------ Source passage

This project exists because the original **TLSH** project by **Trend Micro** exists first:

- Upstream repository: https://github.com/trendmicro/tlsh

Huge thanks to the Trend Micro team for publishing and maintaining TLSH. The original project made the algorithm accessible to the community and gave us a solid reference to validate against.

This Rust port was built so we could use TLSH naturally as a Rust crate inside our own projects, keep deployment simple, and integrate fuzzy hashing into malware analysis and similarity pipelines without depending on a C/C++ runtime.

To the upstream maintainers: your work is genuinely useful, technically elegant, and still doing real damage against boring malware workflows in the best possible way. Thanks for building it and sharing it.

---

## Requirements

- Rust stable
- Cargo
- Rust edition `2024`

---

## Contributing

Contributions are welcome. If you want to improve algorithm coverage, add more upstream compatibility vectors, or refine the CLI and release flow, open an issue or a pull request.

1. Fork the repository
2. Create your branch (`git checkout -b feature/amazing-change`)
3. Commit your changes (`git commit -m 'Add amazing change'`)
4. Push your branch (`git push origin feature/amazing-change`)

------------

▸ What to do
**1)** Decide whether each statement agrees with the text on the Rust port of TLSH, answering yes or no and quoting the deciding words exactly: (a) The original TLSH project was made by Trend Micro. (b) The port requires Rust nightly. (c) Committing the changes comes after pushing the branch.
**2)** In one to three sentences, explain why the Rust port described in the text on TLSH was built.

------ Source information

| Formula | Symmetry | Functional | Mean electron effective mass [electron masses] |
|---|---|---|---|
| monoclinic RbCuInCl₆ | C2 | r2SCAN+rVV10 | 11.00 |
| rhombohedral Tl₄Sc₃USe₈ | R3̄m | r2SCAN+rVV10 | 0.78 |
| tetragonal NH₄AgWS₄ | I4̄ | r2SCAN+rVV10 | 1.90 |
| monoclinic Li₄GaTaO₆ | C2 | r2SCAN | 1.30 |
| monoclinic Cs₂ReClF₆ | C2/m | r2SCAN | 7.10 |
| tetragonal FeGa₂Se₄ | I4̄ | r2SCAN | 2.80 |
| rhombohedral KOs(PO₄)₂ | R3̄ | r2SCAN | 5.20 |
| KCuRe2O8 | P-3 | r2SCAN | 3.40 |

------------

▸ Exercise results
**1)**
(a) Yes: "the original **TLSH** project by **Trend Micro**".
(b) No: "Rust stable".
(c) No: "3. Commit your changes" and "4. Push your branch".

**2)** The port was built so that its makers could use TLSH naturally as a Rust crate inside their own projects and keep deployment simple. It was also meant to let them integrate fuzzy hashing into malware analysis and similarity pipelines without depending on a C/C++ runtime.